On Thursday, the government of Ethiopia passed a law that gave refugees the right to work and live out of camps. The law, which is in line with the United Nations Global Compact on Refugees, was adopted by world leaders in December 2018. Under this law, refugees are now able to register births, marriages and deaths, and will have access to financial services such as bank accounts.
With more than 900,000 refugees in the country, Ethiopia is home to Africa’s second largest refugee population after Uganda. Most of these displaced people are from neighbouring countries such as South Sudan, Sudan, Somalia and Eritrea. They are spread out across different camps in the country and are not allowed to work, until this law, which also allows them access to regular schools and to travel and work across the country.
“We are happy to inform that the new refugee proclamation has been enacted by the House of Peoples’ Representatives of the Federal Democratic Republic of Ethiopia…It is strongly believed that the new law will enhance the lives of refugees and host communities,” Ethiopia’s Administration for Refugee and Returnee Affairs (ARRA) said.
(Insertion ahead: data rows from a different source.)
{"compound": "RaBe2AsP", "space_group": "Cmcm", "method": "DFT-LDA", "remark": "doubtful: the gap is so narrow that the bands may be inverted", "hole effective mass (harmonic mean over directions) [m0]": 0.177}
r2SCAN with semicore states predicts that an In atom (bonded to 6 O at 2.10 to 2.35 Å) in low-density a-InGaZnO4 model with ρ = 5.53 g·cm⁻³ (pristine, quenched model 1) (remark: such values missed their lab check, which had only other elements; a learned potential made the glass) has a quadrupole coupling C_Q of ¹¹⁵In of 257 MHz.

DFT results

| compound | space group | case | method | energy of substitution [eV] |
|---|---|---|---|---|
| Cd4S3Se | Pmn21, orthorhombic | substitutional Al on the Cd site (Al_Cd) (site 1 of 3), 1 in 16 | r²SCAN | 0.1 |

DFT results

| compound | space group | system | functional | remark | calculated E_gap [eV] | measured |
|---|---|---|---|---|---|---|
| CsKF2 | R-3m | cell parameters taken from RbKF2 | DFT-HSE06 | - | 8.02 | - |
| Sr6SnO8 | Fm-3m | - | rev-vdW-DF2 | - | 2.26 | - |
| Y2ZnIn | P4/mmm | under uniaxial strain of +2.4% in the [001] direction, other dimensions fixed | DFT-HSE06 | - | 0.00 | - |
| Ge4S2SeTe | Cm | at 0.5 GPa | B3LYP | - | 0.96 | - |
| Mg4ScAg | P4/mmm | - | DFT-HSE06 | - | 0.00 | - |
| hexagonal InFeO3 | - | - | DFT-PBEsol | not the ground state | 0.00 | - |
| InAlPAs | Pmm2 | uniaxial strain ∥ [001]: -0.75% | evGW0@r2SCAN | - | 1.75 | - |
| ScGaAlN3 | Imm2 | uniaxial strain ∥ [010]: +0.75% | revPBE0 | - | 3.70 | - |
| Mg2YSbO6 | R-3 | on the lattice of Mg2BiSbO6 | DSH | - | 6.99 | - |
| strontium gallate | Pnma | - | DFT-r2SCAN | - | 3.65 | SrGa2O4 (phase not stated): optical gap 4.7 eV (optical absorption) |
| SrZn2Ge2 | P-3m1 | cell parameters taken from SrSn2Ge2 | WC | - | 0.00 | unstrained SrZn2Ge2 (I4/mmm): band gap 0 eV (metallic, no gap) |
| orthorhombic CsPbBr3 | Pnma | +1.6% uniaxial strain along [010] | LAK | - | 3.34 | - |
| In2TeSe | Cm | under uniaxial strain of +3% in the [010] direction, other dimensions fixed | HSE06+D3 | - | 1.02 | - |
| PtRh3 | Cmmm | on the lattice of PtPd3 | DFT-HSE06 | - | 0.00 | - |
| NiAuBi3 | P21/m | +6.75% shear strain between [010] and [001] | DFT-HSE06 | - | 0.00 | - |
| Sn4PbGeSi2 | I-4 | - | HISS | doubtful | 0.40 | - |
| Au3BiTe4 | C2/m | - | DFT-HSE06 | - | 0.00 | - |
| BaCaScTaO6 | F-43m | - | r2SCAN+D3(BJ)-ATM | - | 3.69 | - |
| Na3SbS4 | I-43m | - | DFT-HSE06 | - | 3.21 | - |
| ZrHfNbN3 | P3m1 | - | optPBE-vdW | - | 0.00 | - |
| AlIn3SbAs3 | Pm | - | DFT-PBEsol | - | 0.00 | - |
| RaPbSeO6 | P312 | - | DFT-HSE06 | - | 2.94 | - |
| h-boron nitride | - | [0001], [1-100] shear strain component = +1.5% | MS2 | - | 4.63 | unstrained BN (hexagonal, P63/mmc): band gap 6.4 eV (approximate) |
| Cs2ThCl5I | I4mm | - | optB88-vdW | - | 3.78 | - |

The move comes at a time when a lot of countries are passing xenophobic laws and policies and has been welcomed by different organisations in the world.
“The law will help refugees feel included and that they can contribute to society,” said Dana Hughes, spokeswoman for the United Nations refugee agency in East Africa.
Ethiopia is the second African country to pass such a law. In December, Niger passed a law that would see the government help displaced people. Most of the refugees in the country came from Mali and Nigeria, which are grappling with violence from Boko Haram as well as Africans crossing the Sahara on their journey to the Mediterranean.